On the four voyages of Columbus to the New World which he gave to Castille and to Leon he saw all the larger islands of the Caribbean and coasted along a not inconsiderable part of its shores. Could he have revisited the scene of his discoveries periodically in the three centuries following he would, it is safe to say, have been in many ways greatly disappointed. Instead of the oriental civilizations with their great riches which he had sought to reach he would have found that there were only the primitive Indian tribes such as he had himself encountered. Great riches, though not those of the Orient, he would have learned had been discovered and had been made a source of income to the Spanish crown and its representatives. This wealth had come to light, indeed, soon after he himself had passed away, but it was not in the regions he had explored but still farther on, in Mexico and in Peru.

The regions he had traversed remained for a long period a backwash, valuable not so much in themselves as because they lay on the way to the more easily exploitable, more thickly inhabited regions in which the precious metals were to be had.

The islands he discovered and the lands bordering upon the seas he sailed he might have thought were a doubtful blessing to the Spanish crown. They had to be defended and their scattered character made the task one increasingly difficult as other countries gained in power and reached a position in which they could dispute the national monopoly. It would have seemed to him, indeed, as if these islands and the then unproductive mainland areas were at times vantage-points from which the enemies of his most Christian majesty could operate against Spanish interests rather than bulwarks by which they might be defended.

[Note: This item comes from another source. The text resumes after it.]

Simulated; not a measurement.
{"material": "IrGa on AlGaN₂(000-1)", "family": "contacts to nitride semiconductors", "design": {"semiconductor": "AlGaN2", "face": "(000-1)", "contact": "IrGa"}, "name": "IrGa on AlGaN₂(000-1)", "semiconductor": "AlGaN2", "semiconductor_face": "(000-1)", "contact": "IrGa", "contact_structure": "relaxed from COD 1523837", "contact_space_group": "Pm-3m", "spin": "none, so any magnetic order is left out", "terminating_element": null, "segregated_element": null, "method": "Periodic cells of alternating semiconductor and contact, each with two interfaces and its own orientation of the contact, which takes the strain. The learned potential PET-MAD chose each cell's endings and arrangement. Our DFT code then relaxed all but the semiconductor's middle in r²SCAN (PAW, 480 eV). A barrier joins r²SCAN's Fermi level to the bulk's HSE06 band edges through the electrostatic potential in that middle, with spin–orbit coupling in the valence edge. It is the named face's, and the interface energy is the mean of that face's and the opposite one's. The interface energy is against the bulk semiconductor and the strained contact, whose strain energy is the learned potential's, at the chemical potentials given, which are in the middle of any range that is left free, and against the pure element for any added atoms. That with no reservoir has each cell at the potentials that favour it least, of those that the two crystals allow with the difference between the two mixed elements held as given. A relaxation has settled once its forces are under 0.12 eV/Å and the next step promises under 0.03 eV, or once they are under 0.35 eV/Å and two steps have gained under 0.03 eV.", "check_against_measurements": {"summary": "This method failed its comparison with measurements on such contacts. Against published electron barriers of 13 contacts on GaN and AlN, it was 1.16 eV off (root mean square), though studies of n-type and p-type layers differ by more than that among themselves. Within one study, the difference between two contacts was 1.00 eV off, which is worse than the 0.42 eV of predicting none. AlGaN₂, BN, most compounds and interface energies are unchecked. That comparison came before the search was made to favour stoichiometric faces, and a rerun of most of its cases was still worse than predicting none. The calculated gaps of GaN and AlN are 3.15 and 5.61 eV, against a measured 3.43 (Liu et al., MRS Proceedings) and 6.02 (Physical Review B 82, 075208, 2010). So these values are this method's, and aren't known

At the end of three hundred years he would still have found the commerce through the Caribbean which Spain most prized to be transit trade carried up the west coast to the isthmus and from the far east and Mexico down to Vera Cruz and thence by fleets to Spain. Valuable it was, but not of great volume and not supporting frequent sailings to the home country.

He would have been disturbed by the fact that other countries had already begun to get a foothold in the territories claimed by Spain, and would have heard perhaps the rumblings of discontent which were soon to grow into revolutions and break down the great colonial system which his discoveries had made possible.